Tackling Islamophobia – is the Government doing enough?

Categories: Latest News

Tuesday December 30 2014

Communities Secretary, Eric Pickles, in a guest column in the Daily Express yesterday outlined the work being undertaken by the Department for Communities and Local Government to tackle anti-Semitism following an escalation in reported incidents in the last year.

Pickles, referencing the DCLG report, Government Action on Anti-Semitism, writes of the funding to be made available to Jewish schools for security, tackling anti-Semitism online and tackling anti-Semitism on university campuses.

Pickles refers to some of the anti-Semitic incidents which have occurred stating, “Jews have been physically attacked, cemeteries desecrated and the walls of Jewish homes daubed with vile and offensive graffiti.”

He also takes aim at Tower Hamlets Council for displaying the Palestinian flag during the summer, in an act of solidarity with Palestinians, writing, “Even some councils have behaved irresponsibly. Like Tower Hamlets, engaging in their own municipal foreign policy by flying the Palestinian flag. These public bodies should be using their position of authority to actively reduce tensions, not stir them up.“

Pickles overlooks other councils which also displayed the Palestinian flag, such as Preston, Edinburgh and Glasgow. And the claim that the move was in some way an abuse of public authority, or an attempt to stir up tensions, ignores the democratic will of local communities who supported their local council’s in the flying of the Palestinian flag.

While the Government’s efforts to tackle anti-Semitism are to be lauded, it is difficult to ignore the more lacklustre response from DCLG in relation to rising Islamophobia.

In the year following Lee Rigby’s murder in May 2013, many police forces disclosed a doubling in Islamophobic hate crime across the UK, according to figures compiled by the Press Association on the back of FOI requests. In London, the Metropolitan Police Service recorded an eightfold increase in the two weeks immediately after Lee Rigby’s murder with Islamophobic attacks in May, June and July more than doubling in the capital. In our annual submission to the Office for Security and Co-operation in Europe, we have documented physical attacks, gravestones desecrated and vile and offensive graffiti painted onto the walls of Muslim homes and Islamic institutions.

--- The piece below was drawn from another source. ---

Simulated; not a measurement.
{"material": "KNbO₃/KTaO₃ on SrTiO₃(001)", "family": "junctions of perovskite oxides", "design": {"substrate": "SrTiO3", "face": "001", "first": "KNbO3", "second": "KTaO3"}, "junction": "KNbO₃/KTaO₃ on SrTiO₃(001)", "structure": "perovskite", "substrate": "SrTiO₃", "face": "(001)", "method": {"program": "dft", "version": "0.2.0 for most permittivities and relaxations of superlattices", "settings": "PAW at 520 eV. Each layer is relaxed in r²SCAN as a strained bulk crystal. Its band edges are those of a dielectric-dependent hybrid, which is PBE0 with its share of exact exchange set once to the inverse of the layer's electronic permittivity in r²SCAN. r²SCAN adds the shifts from a finer k-mesh and from spin–orbit coupling. The potentials at the atoms of an r²SCAN superlattice line up the two layers, whose middles are held while the interfaces relax, and the barriers are the mean of its two interfaces'."}, "check_against_measurements": {"summary": "The barrier for holes was compared with five measured junctions (Schafranek et al., 2011; Treske et al., 2015; Baniecki et al., 2017; Kim et al., 2019; Hoffmann et al., 2026), which are too few for a verdict. Two of the five are photoemission values that their authors think 0.3 and 0.4 eV too small, and two more junctions were left out since laboratories disagree. Its mean error was 0.58 eV in a value, more than the measured values' mean size of 0.34 eV, and 0.43 eV in a change between two junctions, which beats predicting no change (0.73 eV) only through one of the five. Two barriers calculated as 1.1 eV were measured as 0.16 and 0.30 eV, and one calculated as −0.54 eV as 0.15 eV. HSE06, which hadn't been chosen beforehand, did better on the same five, with 0.37 eV in a value and 0.16 eV in a change. The barrier for electrons did worse than predicting no change, with a mean error of 1.2 eV on six junctions, whose values were derived from valence offsets and gaps, or from tunnelling fits that their authors call underestimates (Kim et al., 2017 and 2019; Cho et al., 2021). Alloys and the gaps are unchecked.", "properties": {"barrier for holes": {"bar": "missed, with too few cases, an error in a change of 0.43 eV, against a bar of 0.35 and 0.73 for predicting no change, and an error in a value of 0.58 eV, against a bar of 0.17", "least_change_taken_as_resolved": "0.75 eV"}}, "failed": {"barrier for electrons": "an error in a change of 0.83 eV, against a bar of 0.13 and 0.27 for predicting no change"}}, "warnings": "An alloy is one small ordered cell, the interfaces are undoped, and the atoms don't vibrate. Whether a layer could be grown, or would relax its strain, separate or take another structure, is untested. Each bulk layer keeps a centre of inversion, so a ferroelectric is calculated unpolarised. The superlattice's free planes can polarise. In five junctions with a titanate, barring their moves in the plane changed the r²SCAN line-up by up to 0.05 eV. Relaxed in the DFT code's r²SCAN, eleven alloys' lattice constants lay from 0.1% below to 0.8% above the interpolated ones, so an alloy's strains can be out by that much. Two B cations in equal amounts are in rock-salt order, whose gap may be far from a random alloy's. The layers share an AO plane at one interface and a BO₂ plane at the other, and the barriers are the mean of the two. Those planes leave no charge even where the cations' valences differ, so any electron gas is left out.", "definitions": "The barrier for electrons is the second layer's conduction edge less the first's, and that for holes is the first's valence edge less the second's. Of the four methods, the last is the result, and the only one that the check against measurements speaks of. The substrate only sets the lattice in the plane. Strain is positive under tension, against a lattice that in an alloy is interpolated linearly between calculated ones.", "barriers_from_the_first_layer_into_the_second_eV": {"r²SCAN": {"electrons": 0.644, "holes": 0.034}, "HSE06": {"electrons": 0.714, "holes": 0.032}, "dielectric-dependent hybrid": {"electrons": 0.778, "holes": 0.193}, "that hybrid with spin–orbit coupling": {"electrons": 0.672, "holes": 0.199}}, "calculated_alignment": "straddling (type I)", "layers": [{"material": "KNbO₃", "is_an_ordered_model_of_an_alloy": false, "strains_along_the_cell_vectors_in_the_plane_percent": [-2.26, -2.26], "principal_strains_in_the_plane_percent": [-2.26, -2.26], "strain_along_the_growth_percent": 0.91, "mean_bonds_A": {"Nb–O": 1.974}, "mean_B_O_B_angles_degrees": {"in the plane": 179.7, "across the plane": 179.9}, "electronic_permittivity_r2scan": 5.63, "share_of_exact_exchange": 0.178, "orbitals_of_the_edges_r2scan": {"valence": {"O 2p": 0.999}, "conduction": {"Nb 4d": 1.0}}, "gap_eV": {"r²SCAN": 2.002, "HSE06": 2.894, "dielectric-dependent hybrid": 3.028, "that hybrid with spin–orbit coupling": 2.983}, "structure_before_relaxing_A": {"symbols": ["O", "O", "O", "O", "O", "O", "O", "O", "O", "O", "O", "O", "Nb", "Nb", "Nb", "Nb", "K", "K", "K", "K"], "cell": [[5.524, 0.0, 0.0], [0.0, 5.524, 0.0], [0.0, 0.0, 8.102603]], "positions": [[1.2429, 1.5191, -0.202594], [4.0049, 1.2429, 0.202594], [1.5191, 4.2811, -0.202594], [4.2811, 4.0049, 0.202594], [0.276161, 0.0, 2.025651], [2.485839, 2.762, 2.025651], [1.2429, 1.5191, 4.253895], [4.0049, 1.2429, 3.848708], [1.5191, 4.2811, 4.253895], [4.2811, 4.0049, 3.848708], [-0.276161, 0.0, 6.076952], [3.038161, 2.762, 6.076952], [0.0, 0.0, 0.0], [2.762, 2.762, 0.0], [0.0, 0.0, 4.051302], [2.762, 2.762, 4.051302], [2.762, 0.0, 2.025651], [0.0, 2.762, 2.025651], [2.762, 0.0, 6.076952], [0.0, 2.762, 6.076952]]}, "structure_after_relaxing_A": {"symbols": ["O", "O", "O", "O", "O", "O", "O", "O", "O", "O", "O", "O", "Nb", "Nb", "Nb", "Nb", "K", "K", "K", "K"], "cell": [[5.524, 0.0, 0.0], [0.0, 5.524, 0.0], [0.0, 0.0, 8.064634]], "positions": [[1.378053, 1.383935, 8.0637], [4.140053, 1.378065, 0.000934], [1.383947, 4.145935, 8.0637], [4.145947, 4.140065, 0.000934], [0.001094, 0.00026, 2.016159], [2.760906, 2.76226, 2.016159], [1.378053, 1.383935, 4.033251], [4.140053, 1.378065, 4.031383], [1.383947, 4.145935, 4.033251], [4.145947, 4.140065, 4.031383], [5.522906, -0.00026, 6.048476], [2.763094, 2.76174, 6.048476], [0.0, -0.0, 0.0], [2.762, 2.762, 0.0], [0.0, -0.0, 4.032317], [2.762, 2.762, 4.032317], [2.762119, 2.6e-05, 2.016159], [-0.000119, 2.762026, 2.016159], [2.761881, -2.6e-05, 6.048476], [0.000119, 2.761974, 6.048476]]}}, {"material": "KTaO₃", "is_an_ordered_model_of_an_alloy": false, "strains_along_the_cell_vectors_in_the_plane_percent": [-2.11, -2.11], "principal_strains_in_the_plane_percent": [-2.11, -2.11], "strain_along_the_growth_percent": 0.8, "mean_bonds_A": {"Ta–O": 1.972}, "mean_B_O_B_angles_degrees": {"in the plane": 179.8, "across the plane": 180.0}, "electronic_permittivity_r2scan": 4.86, "share_of_exact_exchange": 0.206, "orbitals_of_the_edges_r2scan": {"valence": {"O 2p": 0.999}, "conduction": {"Ta 5d": 1.0}}, "gap_eV": {"r²SCAN": 2.68, "HSE06": 3.64, "dielectric-dependent hybrid": 3.999, "that hybrid with spin–orbit coupling": 3.854}, "structure_before_relaxing_A": {"symbols": ["O", "O", "O", "O", "O", "O", "O", "O", "O", "O", "O", "O", "Ta", "Ta", "Ta", "Ta", "K", "K", "K", "K"], "cell": [[5.524, 0.0, 0.0], [0.0, 5.524, 0.0], [0.0, 0.0, 8.082705]], "positions": [[1.2429, 1.5191, -0.202078], [4.0049, 1.2429, 0.202078], [1.5191, 4.2811, -0.202078], [4.2811, 4.0049, 0.202078], [0.276186, 0.0, 2.020676], [2.485814, 2.762, 2.020676], [1.2429, 1.5191, 4.24343], [4.0049, 1.2429, 3.839274], [1.5191, 4.2811, 4.24343], [4.2811, 4.0049, 3.839274], [-0.276186, 0.0, 6.062029], [3.038186, 2.762, 6.062029], [0.0, 0.0, 0.0], [2.762, 2.762, 0.0], [0.0, 0.0, 4.041352], [2.762, 2.762, 4.041352], [2.762, 0.0, 2.020676], [0.0, 2.762, 2.020676], [2.762, 0.0, 6.062029], [0.0, 2.762, 6.062029]]}, "structure_after_relaxing_A": {"symbols": ["O", "O", "O", "O", "O", "O", "O", "O", "O", "O", "O", "O", "Ta", "Ta", "Ta", "Ta", "K", "K", "K", "K"], "cell": [[5.524, 0.0, 0.0], [0.0, 5.524, 0.0], [0.0, 0.0, 8.043456]], "positions": [[1.378832, 1.383162, 8.042561], [4.140832, 1.378838, 0.000896], [1.383168, 4.145162, 8.042561], [4.145168, 4.140838, 0.000896], [0.00083, 0.000186, 2.010864], [2.76117, 2.762186, 2.010864], [1.378832, 1.383162, 4.022624], [4.140832, 1.378838, 4.020832], [1.383168, 4.145162, 4.022624], [4.145168, 4.140838, 4.020832], [5.52317, -0.000186, 6.032592], [2.76283, 2.761814, 6.032592], [0.0, 0.0, -0.0], [2.762, 2.762, -0.0], [0.0, 0.0, 4.021728], [2.762, 2.762, 4.021728], [2.761977, -3e-06, 2.010864], [2.3e-05, 2.761997, 2.010864], [2.762023, 3e-06, 6.032592], [-2.3e-05, 2.762003, 6.032592]]}}], "superlattice": {"thicknesses_A": {"KNbO₃": 22.2, "KTaO₃": 26.1}, "atoms_held": [1, 3, 6, 8, 11, 14, 17, 20, 23, 26, 29, 31, 34, 36, 39, 42, 45, 48, 51, 53, 56, 59, 63, 66, 70, 73, 76, 79, 82, 85, 89, 92, 95, 98, 102, 105, 108, 111, 115, 118], "structure_before_relaxing_A": {"symbols": ["O", "O", "O", "O", "O", "O", "O", "O", "O", "O", "O", "O", "O", "O", "O", "O", "O", "O", "O", "O", "O", "O", "O", "O", "O", "O", "O", "O", "O", "O", "O", "O", "O", "Nb", "Nb", "Nb", "Nb", "Nb", "Nb", "Nb", "Nb", "Nb", "Nb", "Nb", "K", "K", "K", "K", "K", "K", "K", "K", "K", "K", "K", "O", "O", "O", "O", "O", "O", "O", "O", "O", "O", "O", "O", "O", "O", "O", "O", "O", "O", "O", "O", "O", "O", "O", "O", "O", "O", "O", "O", "O", "O", "O", "O", "O", "O", "O", "O", "O", "O", "O", "Ta", "Ta", "Ta", "Ta", "Ta", "Ta", "Ta", "Ta", "Ta", "Ta", "Ta", "Ta", "Ta", "K", "K", "K", "K", "K", "K", "K", "K", "K", "K", "K", "K", "K"], "cell": [[5.524, 0.0, 0.0], [0.0, 5.524, 0.0], [0.0, 0.0, 48.318976]], "positions": [[1.378053, 1.383935, 48.318041], [1.378053, 1.383935, 8.0637], [1.378053, 1.383935, 16.128334], [4.140053, 1.378065, 8.065568], [4.140053, 1.378065, 16.130202], [1.383947, 4.145935, 48.318041], [1.383947, 4.145935, 8.0637], [1.383947, 4.145935, 16.128334], [4.145947, 4.140065, 8.065568], [4.145947, 4.140065, 16.130202], [0.001094, 0.00026, 2.016159], [0.001094, 0.00026, 10.080793], [0.001094, 0.00026, 18.145427], [2.760906, 2.76226, 2.016159], [2.760906, 2.76226, 10.080793], [2.760906, 2.76226, 18.145427], [1.378053, 1.383935, 4.033251], [1.378053, 1.383935, 12.097885], [1.378053, 1.383935, 20.162519], [4.140053, 1.378065, 4.031383], [4.140053, 1.378065, 12.096017], [4.140053, 1.378065, 20.160651], [1.383947, 4.145935, 4.033251], [1.383947, 4.145935, 12.097885], [1.383947, 4.145935, 20.162519], [4.145947, 4.140065, 4.031383], [4.145947, 4.140065, 12.096017], [4.145947, 4.140065, 20.160651], [5.522906, 5.52374, 6.048476], [5.522906, 5.52374, 14.11311], [2.763094, 2.76174, 6.048476], [2.763094, 2.76174, 14.11311], [2.763094, 2.76174, 22.177744], [0.0, 0.0, -0.0], [0.0, 0.0, 8.064634], [0.0, 0.0, 16.129268], [2.762, 2.762, 8.064634], [2.762, 2.762, 16.129268], [0.0, 0.0, 4.032317], [0.0, 0.0, 12.096951], [0.0, 0.0, 20.161585], [2.762, 2.762, 4.032317], [2.762, 2.762, 12.096951], [2.762, 2.762, 20.161585], [2.762119, 2.6e-05, 2.016159], [2.762119, 2.6e-05, 10.080793], [2.762119, 2.6e-05, 18.145427], [5.523881, 2.762026, 2.016159], [5.523881, 2.762026, 10.080793], [5.523881, 2.762026, 18.145427], [2.761881, 5.523974, 6.048476], [2.761881, 5.523974, 14.11311], [0.000119, 2.761974, 6.048476], [0.000119, 2.761974, 14.11311], [0.000119, 2.761974, 22.177744], [1.378832, 1.383162, 24.187712], [1.378832, 1.383162, 32.231168], [1.378832, 1.383162, 40.274624], [4.140832, 1.378838, 24.189503], [4.140832, 1.378838, 32.232959], [4.140832, 1.378838, 40.276415], [4.140832, 1.378838, 0.000896], [1.383168, 4.145162, 24.187712], [1.383168, 4.145162, 32.231168], [1.383168, 4.145162, 40.274624], [4.145168, 4.140838, 24.189503], [4.145168, 4.140838, 32.232959], [4.145168, 4.140838, 40.276415], [4.145168, 4.140838, 0.000896], [0.00083, 0.000186, 26.199471], [0.00083, 0.000186, 34.242927], [0.00083, 0.000186, 42.286383], [2.76117, 2.762186, 26.199471], [2.76117, 2.762186, 34.242927], [2.76117, 2.762186, 42.286383], [1.378832, 1.383162, 28.211231], [1.378832, 1.383162, 36.254687], [1.378832, 1.383162, 44.298143], [4.140832, 1.378838, 28.209439], [4.140832, 1.378838, 36.252895], [4.140832, 1.378838, 44.296351], [1.383168, 4.145162, 28.211231], [1.383168, 4.145162, 36.254687], [1.383168,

In response to criticism from the Muslim Council of Britain last year, over the Government’s failure to take anti-Muslim hatred seriously, the Communities Secretary responded to explain the number of times Ministers had made statements condemning assaults on Muslims, security advice offered to mosques and other Islamic institutions to guard against attacks (note, no mention of public funding for security measures), and a number of feelgood initiatives that DCLG had introduced, such as the Big Iftar and commemorating Muslim contributions to the world wars.

As we’ve stated before, the Communities Secretary’s contrasting attitude to tackling anti-Semitism and Islamophobia clearly illustrates what the MCB referred to as the “collective unwillingness to treat anti-Muslim hatred seriously.”

But there is a further dimension to the contrast in Government responses to anti-Semitism and Islamophobia. In a short comment piece in last week’s Jewish Chronicle, Marcus Dysch, shed light on current political manoeuvrings stating, “How do you know an election is on the way? Politicians suddenly fall over themselves to speak to the Jewish community.”